Solving ring laser equations in MATLAB using ode

804 views Asked by At

I have written a Matlab code which is a simulation of NOT gate implementation using ring lasers. Si variable is input in my code.
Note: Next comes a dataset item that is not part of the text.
| formula | symmetry | method | remark | result |
|---|---|---|---|---|
| Au4Cu | I4/mmm | vdW-DF3-opt1 | doubtful: the k-mesh, or the interpolation on it, may be too coarse | electronic density of states near the Fermi level (within about 0.4 eV) 0.264 states/eV per atom |
| NbPd6Zn | P4/mmm | r2SCAN | - | unit-cell edge length a 3.927 Å; c-axis length 7.733 Å |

But my code works only for Si = 0. for any other non zero value it doesn't show output.

%-----------Rate Equation MATLAB code ---------
function dydt = requations(t,y)

dydt = zeros(size(y));
%prompt = 'Sinput???';
%Si = input(prompt);
Si = 0; %MY INPUT
q = 1.6e-19; % charge of electron
tau_e = 1e-9; % carrier lifetime
No = 3.3e18; % # No of carriers at transparency
a = 1e-15; % Linear gain coefficient
Vg = 7.5e9; % group velocity
Vp = 3e-11; %Photon reservoir volume
V = 1e-11; %Carrier reservoir Volume
tau_p = 1.7e-12; % photon lifetime
beta = 1e-5; % spontateous emission coefficient
eps = 7.5e-17; % Nonlinear gain suppression coefficient
Ni = 0.8; %Internal quantum efficiency
w = 2*pi*10e5;
Io = 10e-3;
%I = Io*sin(w*t);
I = 2.5*Io; %for test purposes
tp = 1/tau_p;
te = 1/tau_e;
Aint = 6;   %Internal losses inside cavity waveguides
%G = ((a/Vp)* (N-(V*No)))/(1-eps*(Sc + Scc));
alpha = -2; %alpha factor
L = 76e-4 ;%size of the ring
wcb = 2*pi*70;
%R = 0.25;
Wcb = wcb*1000000;
%r = 1/R;
tpcw = Vg*(Aint + ((1/L)*log(4)));
Tpcw = 1/tpcw;

%------Rate equations-------
N = y(1);
Sc = y(2); %Clock wise photon number
yc = y(3); 
Scc = y(4); %anti clockwise photon number
ycc = y(5);
G = ((a/Vp)* (N-(V*No)))/(1-eps*(Sc + Scc));
dydt(1) = (Ni*I)/q - y(1)*te - Vg*G*(y(2) + y(4));  %dN/dt
dydt(2) = (Vg*G-Tpcw)*y(2) + beta*y(1)*te;  %dSc/dt
dydt(3) = -(alpha/2)*(Vg*G-Tpcw); %dyc/dt 
dydt(4) = (Vg*G-Tpcw)*y(4) + beta*y(1)*te + ((2*Vg)/L)*cos(y(5))*(sqrt(Si*y(4))); %dScc/dt
dydt(5) = -Wcb - ((alpha/2)*(Vg*G-Tpcw)) - ((Vg/L)*sin(y(5))*(sqrt(Si/y(4)))); %dycc/dt 

Below is the Ode file

%------Rate equations for requation file------
format bank;
close all; 
clear all; 
clc;
%time interval
  ti=0; 
  tf=200; 
  tspan=[ti tf];
  x0 = [3.75e7, 2.25e6, 0, 2.25e6, 0]; %initial vectors
  %options= odeset('RelTol',100, 'AbsTol',[3.75e7, 2.25e6]);
  [t,y]= ode23t(@requations,tspan,x0);
  %Plotting the graphs:
  figure 
  subplot(5,1,1), plot(t,y(:,1),'r'),grid on; 
  title('Laserrate equations'),ylabel('N'); 

  subplot(5,1,2), plot(t,y(:,2),'b'),grid on; 
  ylabel('Scw'); xlabel('t'); 

  subplot(5,1,3), plot(t,y(:,3),'g'),grid on; 
  ylabel('ycw');xlabel('t');

  subplot(5,1,4), plot(t,y(:,3),'g'),grid on; 
  ylabel('Sccw');xlabel('t');

  subplot(5,1,5), plot(t,y(:,3),'g'),grid on; 
  ylabel('yccw');xlabel('t');
0

There are 0 answers